The victim positively identified the defendant as the man who raped her at a police show-up outside her home on the day of the alleged rape, even though she felt the police would try and trick her. She subsequently repeated this positive identification of the defendant two other times. Several parts of the victim's testimony were corroborated by the testimony of the responding and arresting police officers. To further corroborate her testimony, a calculator stolen from the victim's home was found on the defendant when he was arrested.
The foregoing evidence is sufficient to support the verdict without reference to the improperly admitted testimony. No substantial conflicting evidence was presented. The record demonstrates an overwhelming volume of permissible incriminating evidence in comparison with the small amount of impermissible and potentially prejudicial evidence. The victim was on the witness stand for approximately three hours testifying and being cross-examined in great detail to the events leading up to the rape, the rape itself and its aftermath. The improperly admitted evidence consisted of testimony which lasted less than two minutes. We recognize that a trial can be prejudiced by testimony lasting but a fraction of a second, but here that was not the case. The disparity in time only demonstrates the overwhelming volume of the permissible testimony. The permissible evidence was so strong that it is inconceivable that the small amount of impermissible testimony would have affected the jury's verdict.
As stated by Judge Hernandez in his dissenting opinion in the Court of Appeals, quoting from Lutwak v. United States, 344 U.S. 604, 619, 73 S. Ct. 481, 490, 97 L. Ed. 593 (1953), "[a] defendant is entitled to a fair trial but not a perfect one." Here the defendant did receive a fair trial. The evidence against him was convincing and overwhelming.
We reverse.
IT IS SO ORDERED.
EASLEY, FEDERICI and FELTER, JJ., concur.
SOSA, C.J., dissenting.
SOSA Chief Justice, dissenting.
I respectfully dissent.
The evidence which was admitted at trial, over objection, concerned the effects the rape has had on the victim's life. It was clearly not probative of the guilt or innocence of the defendant. Defendant's objection was based on N.M.R.Evid. 403, N.M.S.A. 1978:
Although relevant, evidence may be excluded if its probative value is substantially outweighed by the danger of unfair prejudice, confusion of the issues or misleading the jury, or by considerations of undue delay, waste of time or needless presentation of cumulative evidence.

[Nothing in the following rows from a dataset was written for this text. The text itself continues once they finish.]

Estimates, from a fitted model

# ML-estimated compression modulus [GPa]; ML-estimated average volume per atom [Å³]; ML-estimated total thermal conductivity [W m⁻¹ K⁻¹]; ML-estimated Young modulus [GPa]; ML-estimated formation enthalpy [eV/atom]
Ti(SeO<sub>4</sub>)<sub>2</sub> is 44.4 13.16 2.87 90 -1.4
Rb<sub>6</sub>Ge<sub>2</sub>O<sub>7</sub> is 38.0 20.1 1.19 36 -2.0
Ba1.94Sr0.06MnS3 is 48.3 27.2 1.22 65 -2.0
SrSiP<sub>2</sub> is 61 22.7 5.6 75 -0.9
GdGa<sub>3</sub>Cr intermetallic is 88 17.91 10.7 140 -0.46
LuV<sub>2</sub> intermetallic is 92 18.45 10.5 73 0.00
SmH<sub>3</sub> (samarium(III) hydride) is 78 10.32 5.3 110 -0.61
indium praseodymium nitride (InPrN<sub>3</sub>) is 138 13.93 4.72 180 -0.53
Ca3Mn4Te3H12O23 is 75 10.10 1.98 90 -1.7
palladium carbide (Pd<sub>3</sub>C) is 177 12.73 18.9 130 0.04
Ho2RhGe6 is 101 19.01 9.1 140 -0.65
CsLaF4 is 44.0 18.89 1.97 50 -4.0
titanium aluminum germanide (TiAl<sub>0.06</sub>Ge<sub>1.94</sub>) is 120 16.02 23.1 200 -0.48
HoAl<sub>2</sub>Rh<sub>2</sub> intermetallic is 132 17.33 33.1 120 -1.0
Fe<sub>3</sub>C<sub>0.044</sub>N<sub>1.056</sub> is 168 10.18 8.3 190 -0.08
lanthanum sulfide (La<sub>5</sub>S<sub>9</sub>) is 76 23.7 1.73 90 -2.3
As<sub>0.15</sub>Cu<sub>0.138</sub>Ca<sub>0.012</sub>Te<sub>0.7</sub> is 27.4 29.9 0.75 34 -0.10
RbCr(SeO<sub>4</sub>)<sub>2</sub> is 31.7 15.07 2.28 52 -1.4
titanium aluminum chloride (TiAlCl<sub>2</sub>) is 32.5 21.0 2.71 52 -1.4
vanadium molybdenum oxide (V<sub>0.78</sub>Mo<sub>0.22</sub>O<sub>2</sub>) is 179 10.45 3.16 210 -2.4
vanadium germanide (VGe<sub>3</sub>) is 118 15.74 10.9 220 -0.12
molybdenum vanadium oxide (Mo<sub>3</sub>V<sub>2</sub>O<sub>10</sub>) is 213 10.58 7.0 230 -2.2
SrCu<sub>2</sub>In intermetallic is 49.2 22.6 38.8 65 -0.22
erbium vanadium sulfide (Er<sub>4</sub>V<sub>6</sub>S<sub>21</sub>) is 48.1 20.3 2.17 58 -1.3
barium iodide (Ba<sub>0.2</sub>I<sub>0.8</sub>) is 14.3 43.8 0.490 17 -1.2
Rh<sub>0.8</sub>Ir<sub>0.2</sub>Sn<sub>2</sub> intermetallic (#61) is 124 19.80 15.8 150 -0.43
TeMo is 48.2 22.7 7.1 60 -0.26
Al<sub>0.53</sub>Pt<sub>3.47</sub> intermetallic is 271 14.76 33.1 200 -0.35
Zr<sub>3</sub>GaCu<sub>3</sub>Ag<sub>3</sub>F<sub>24</sub> is 44.6 13.54 0.98 53 -2.8
calcium selenide (CaSe<sub>2</sub>) is 51 25.4 2.13 66 -1.5
niobium phosphide (Nb<sub>9</sub>P<sub>2</sub>) is 202 16.75 10.7 240 -0.45
SbAu<sub>3</sub>O<sub>6</sub> is 113 13.39 5.2 110 -0.52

| compound | functional | remark | form. energy [eV/atom] |
|---|---|---|---|
| a-TaGeSbTe (atomic ratio Ta:Ge:Sb:Te = 18:15:18:49) | ML-r²SCAN+D3 | a learned potential made the glass | -0.24 |
| a-Mg–Ta–O–N (27.7 at.% Mg, 15.6 at.% Ta, 36.9 at.% O and 19.9 at.% N) | ML-r2SCAN | a learned potential made the glass | -2.21 |
| a-Al–Si–O–N (20.3 at.% Al, 17.3 at.% Si, 56.7 at.% O and 5.6 at.% N) | ML-r2SCAN | a learned potential made the glass | -2.81 |
| a-Si–Ta–Al–O (20 at.% Si, 8.2 at.% Ta, 4.6 at.% Al and 67.3 at.% O) | ML-r2SCAN | a learned potential made the glass | -2.94 |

Neural-network predictions for possibly hypothetical materials (not first-principles results):

We ran ML-r²SCAN on an isolated Al solute atom in Zr (Pm-3n) and found that its solution enthalpy referenced to the pure solute element is -0.9 eV.

When an isolated Fe solute atom in Mn (P63/mmc) is calculated with ML-r²SCAN, the solution enthalpy referenced to the pure solute element is 0.0 eV.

# Learned estimates of DFT results (not first-principles results)

monolayer SnSe2 on 1T-TaSe2
functional: ML-r²SCAN+rVV10 with HSE06 band edges
remark: this method failed a lab check
electron Schottky barrier: 0.2 eV

1L MoSSe (S side down)/Al(100)
functional: ML-r²SCAN+rVV10 with HSE06 band edges
remark: this method failed a lab check
electron Schottky barrier: 0.4 eV

monolayer phosphorene on PdTe2
functional: ML-r²SCAN+rVV10 with HSE06 band edges
remark: this method failed a lab check
electron Schottky barrier: 0.8 eV

1L PtTe₂/Mo(110)
functional: ML-r²SCAN+rVV10 with HSE06 band edges
remark: this method failed a lab check
electron Schottky barrier: 1.0 eV

1L Sb₂Te₃/CoSi₂(110)
functional: ML-r²SCAN+rVV10 with HSE06 band edges
remark: this method failed a lab check
electron Schottky barrier: -0.1 eV

monolayer SnO on graphite
functional: ML-r²SCAN+rVV10 with HSE06 band edges
remark: this method failed a lab check
electron Schottky barrier: 2.4 eV

monolayer phosphorene on TaSe2
functional: ML-r²SCAN+rVV10 with HSE06 band edges
remark: this method failed a lab check
electron Schottky barrier: 1.3 eV

1L WSSe (Se side down)/NiAl(110)
functional: ML-r²SCAN+rVV10 with HSE06 band edges
remark: this method failed a lab check
electron Schottky barrier: 1.1 eV

monolayer PbI2 on Cd(10-10)
functional: ML-r²SCAN+rVV10 with HSE06 band edges
remark: this method failed a lab check
electron Schottky barrier: -0.2 eV

1L arsenene/V(110)
functional: ML-r²SCAN+rVV10 with HSE06 band edges
remark: this method failed a lab check
electron Schottky barrier: 0.9 eV

1L SnSe₂/Ag(111)
functional: ML-r²SCAN+rVV10 with HSE06 band edges
remark: this method failed a lab check
electron Schottky barrier: 0.0 eV

monolayer TiS3 on Os(0001)
functional: ML-r²SCAN+rVV10 with HSE06 band edges
remark: this method failed a lab check
electron Schottky barrier: 0.1 eV

1L PtS₂/Ca₂N
functional: ML-r²SCAN+rVV10 with HSE06 band edges
remark: this method failed a lab check
electron Schottky barrier: 0.9 eV

monolayer SnO on VN(100)
functional: ML-r²SCAN+rVV10 with HSE06 band edges
remark: this method failed a lab check
electron Schottky barrier: 1.4 eV

1L MoSe₂/Pb(111)
functional: ML-r²SCAN+rVV10 with HSE06 band edges
remark: this method failed a lab check
electron Schottky barrier: 0.5 eV

1L SnSe₂/Ag(110)
functional: ML-r²SCAN+rVV10 with HSE06 band edges
remark: this method failed a lab check
electron Schottky barrier: 0.0 eV

1L GaTe/CoSi₂(111)
functional: ML-r²SCAN+rVV10 with HSE06 band edges
remark: this method failed a lab check
electron Schottky barrier: 1.3 eV

1L h-BN/NbC(100)
functional: ML-r²SCAN+rVV10 with HSE06 band edges
remark: this method failed a lab check
electron Schottky barrier: 2.1 eV

1L PbI₂/Cu₃Au(111)
functional: ML-r²SCAN+rVV10 with HSE06 band edges
remark: this method failed a lab check
electron Schottky barrier: 0.0 eV

1L SnO/VS₂
functional: ML-r²SCAN+rVV10 with HSE06 band edges
remark: this method failed a lab check
electron Schottky barrier: 3.0 eV

1L α-In₂Se₃ (tetrahedral In down)/Sc(101̄0)
functional: ML-r²SCAN+rVV10 with HSE06 band edges
remark: this method failed a lab check
electron Schottky barrier: 0.4 eV

1L α-In₂Se₃ (octahedral In down)/NiSi₂(110)
functional: ML-r²SCAN+rVV10 with HSE06 band edges
remark: this method failed a lab check
electron Schottky barrier: -0.4 eV

monolayer SnSe on Nb2CS2
functional: ML-r²SCAN+rVV10 with HSE06 band edges
remark: this method failed a lab check
electron Schottky barrier: 1.6 eV

1L PdSe₂/Ni(111)
functional: ML-r²SCAN+rVV10 with HSE06 band edges
remark: this method failed a lab check
electron Schottky barrier: 1.0 eV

Estimates, from a fitted model

Columns: ML-estimated formation enthalpy [eV/atom]; ML-estimated atomic volume Ω [Å³ per atom]
Mg3Al2Si2.82Pt0.18O12 | -3.19 9.40
Y2Au17 | -0.31 17.92
Sr2GeO4 | -2.86 15.02
La5Ir2 | -0.58 30.0
CsFe2NiIO7 | -1.38 15.43
Fd-3m Dy2Ir2S7 | -1.31 18.70
P-6m2 Fe7B | -0.09 10.91
tetragonal AlC2 (P42/mnm, tetragonal) | 0.19 10.67
MgH8SeO8 | -1.26 9.48
Al5Rh2 | -0.75 14.92
Tl4CrO5 | -1.20 18.99
TbFe4Si | -0.32 14.38
Er3ZrI9Br4 | -1.58 38.2
MnSiHg2H2O7 | -1.54 11.44
monoclinic potassium aluminum hexahydride (P21/c, monoclinic) | -0.31 15.48
orthorhombic BrTb3O4 (Cmcm, orthorhombic) | -3.68 17.04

The prejudice inherent in the evidence substantially outweighed any probative value, and the evidence should not have been admitted.
Though evidence of guilt was great in this case, I believe that prosecutors should nonetheless conform to legal standards in obtaining convictions. There is no need, especially in a case with overwhelming evidence of guilt, to resort to tactics which unfairly prejudice a jury. Convictions should not be obtained at any cost, but should be obtained in accordance with the rules of evidence.
I would give the defendant a new trial, excluding irrelevant and prejudicial evidence.